Seremba Mark v Isanga Emmanuel (Company Cause No. 24 of 2005) [2006] UGCommC 58 (3 December 2006)



Commercial Court Division

THE REPUBLIC OF UGANDA

IN THE HIGH COURT OF UGANDA AT KAMPALA

(COMMERCIAL COURT DIVISION)


COMPANIES CAUSE NO. 0024 OF 2005



IN THE MATTER THE COMPANIES ACT CAP 110

AND

IN THE MATTER OF GREENVINE COLLEGE LTD

CAMPANIES CAUSE 27 OF 2004



SEREMBA MARK ::::::::::::::::::::::::::::::::::::::::::::::::::: APPLICANTS


VERSUS


1. ISANGA EMMANUEL

2. MUWAYA WILLIAM

3. ISABIRYE STEVEN

4. GREENVINE COLLEGE LTD :::::::::::::::::::::::::: RESPONDENTS


BEFORE: THE HON. MR. JUSTICE GEOFFREY KIRYABWIRE.



R U L I N G


This is an application by way of Notice of Motion under S.118 of the Companies Act and Order 34A rr 4 and 5 (d) of the Civil Procedure Rules for orders that





1. The register of members of Greenvine College Ltd (the company) be

rectified by deleting therefore the names of the 2nd and 3rd Respondents and reflecting the names of the applicant and 1st Respondent as the only members and shareholders.

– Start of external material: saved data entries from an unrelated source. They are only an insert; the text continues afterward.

Calculated properties

Task: estimate the DFT-PBE result for Hf3ZrO8 in P-4m2 (-1% biaxial strain in the (100) plane).
Answer: ΔE vs. the undeformed cell 2.122 meV atom⁻¹ and mean in-plane stress σ_∥ (positive = tensile) -2.807 GPa

Q: What does DFT (LDA) give for 1T-SnSe2 in P-3m1 (-2% uniaxial strain along [1-100]) (remark: doubtful: the gap is so narrow that the bands may be crossed or inverted)?
A: The calculated VBM–CBM gap is 0.12 eV.
Experiment gives SnSe2 (P-3m1) a band gap of 1.0 eV (n-type).

Task: estimate the PET-OMat-S (machine-learned potential) result for ordered Mg0.5Cd0.5S0.25Se0.25Te0.5 in Pmm2.
Answer: cell volume per atom 30.6 Å³ per atom

Task: estimate the DFT-PBEsol result for willemite-II silicon nitride (+2% [111] uniaxial strain).
Answer: minimum optical phonon frequency ω_min at the Γ point (imaginary modes negative) 271.2 1/cm

Q: What does DFT-PBE give for Hg2Os2O7 pyrochlore?
A: The calculated VBM–CBM gap is 0.00 eV.

Q: What does DFT-PBEsol give for ordered Sn0.5Si0.5O2 in P2_1 (+2% equibiaxial strain in (001))?
A: The ΔE vs. the undeformed cell is 0.513 meV atom⁻¹ and the mean in-plane stress σ_∥ (positive = tensile) is 0.491 GPa.

Task: estimate the HSE06@PBE result for 1:2 ordered perovskite barium magnesium niobate (under an applied pressure of 10 GPa).
Answer: calculated VBM–CBM gap 4.75 eV

Q: What does DFT-PBE give for ordered Cd0.25Zn0.75Se in Pmm2?
A: The distance from Zn to its farthest first-shell neighbor is 2.506 Å.

Task: estimate the AM05 result for cotunnite-type stannous chloride.
Answer: cell volume per atom 26.1 Å³ per atom
As measured, it has a volume of 26.49 Å³/atom (diffraction).

Task: estimate the revPBE+D3(BJ) result for AlGa5N6 in Cm.
Answer: CBM effective mass 0.19 mₑ

Q: What does DFT-PBEsol give for cupric oxide in P6_3mc (under an applied pressure of 2.5 GPa) (remark: doubtful)?
A: The enthalpy relative to the P63/mmc phase is -128.3 meV atom⁻¹.

Task: estimate the DFT-PBE result for ZnTlY3P4 in P-43m.
Answer: reciprocal of the direction-averaged inverse hole effective mass 0.835 mₑ, Hill shear modulus 9.41 GPa, VRH-averaged elastic modulus E 26.17 GPa, C11 59.88 GPa and C12 29.78 GPa

Q: What does HSE03 give for SnSSe in P3m1?
A: The calculated minimum vertical band gap is 1.400 eV.

Task: estimate the DFT-PBEsol result for PbK4I6 in Pbam (+2% [001] uniaxial strain).
Answer: ΔE vs. the undeformed cell 0.955 meV atom⁻¹ and uniaxial tensile stress (negative in compression) 0.388 GPa

Task: estimate the rev-vdW-DF2 result for brucite-type H2NiO2 (P-3m1 before relaxation).
Answer: total magnetic moment per atom 0.40 μB per atom

Task: estimate the DFT-PBE result for ordered Mg0.25Hg0.5Zn0.25O in Pmmm (under an applied pressure of 16 GPa).
Answer: cell volume per atom 11.8 Å³ per atom

Q: What does MACE-MPA-0 (machine-learned potential) give for AlAuNd in P6_3/mmc?
A: The minimum optical phonon frequency ω_min at the Γ point (imaginary modes negative) is 53.26 1/cm.

Task: estimate the WC result for WKCsF6 in P4/nmm.
Answer: cell volume per atom 18.8 Å³ per atom

Q: What does PBE+D3(BJ) give for ordered In0.25Ga0.75Se in P3m1 (-1% equibiaxial strain in (0001))?
A: The minimum optical phonon frequency ω_min at the Γ point (imaginary modes negative) is 20.33 1/cm.

Q: What does PET-OMat-S (machine-learned potential) give for zinc-blende Sn0.5Ge0.5?
A: The Hill shear modulus is 27.00 GPa, the VRH-averaged elastic modulus E is 67.06 GPa, the C11 is 67.46 GPa, the C12 is 31.23 GPa, the C44 is 35.28 GPa and the Poisson's ratio ν_H in the Hill approximation is 0.242.

Q: What does PET-OMAD-S (machine-learned potential) give for GeBiSbS4 in I-4m2?
A: The cell volume per atom is 23.0 Å³ per atom.

Q: What does DFT-PBEsol give for CoWHf in Fmmm (-0.75% equibiaxial strain in (100))?
A: The cell volume per atom is 15.0 Å³ per atom.

Q: What does DFT-PBE give for W3NbC4 in P4/mmm?
A: The cell volume per atom is 10.6 Å³ per atom.

Task: estimate the DFT-PBE result for InGaO3 in Cm.
Answer: crystallographic density D_x 6.092 g/cm³, ⟨d_NN⟩ 1.963 Å, lattice parameter a 12.89 Å, unit cell dimension b 3.272 Å, unit cell dimension c 6.133 Å and β (conventional cell) 101.3 degrees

  1. All resolutions of the company purportedly passed at a meeting of the company held on the 15th August, 2002, 23 December, 2002 and 20th March 2003 are null and void and of no consequence.

  2. Setting aside and expunging from the companies registry records an (sic) amended Memorandum and Articles of Association of the company purportedly filed on 27th August 2002.

  3. That the Applicant and the 1st Respondent are holders of 40% and 60% of the shares respectively in the company.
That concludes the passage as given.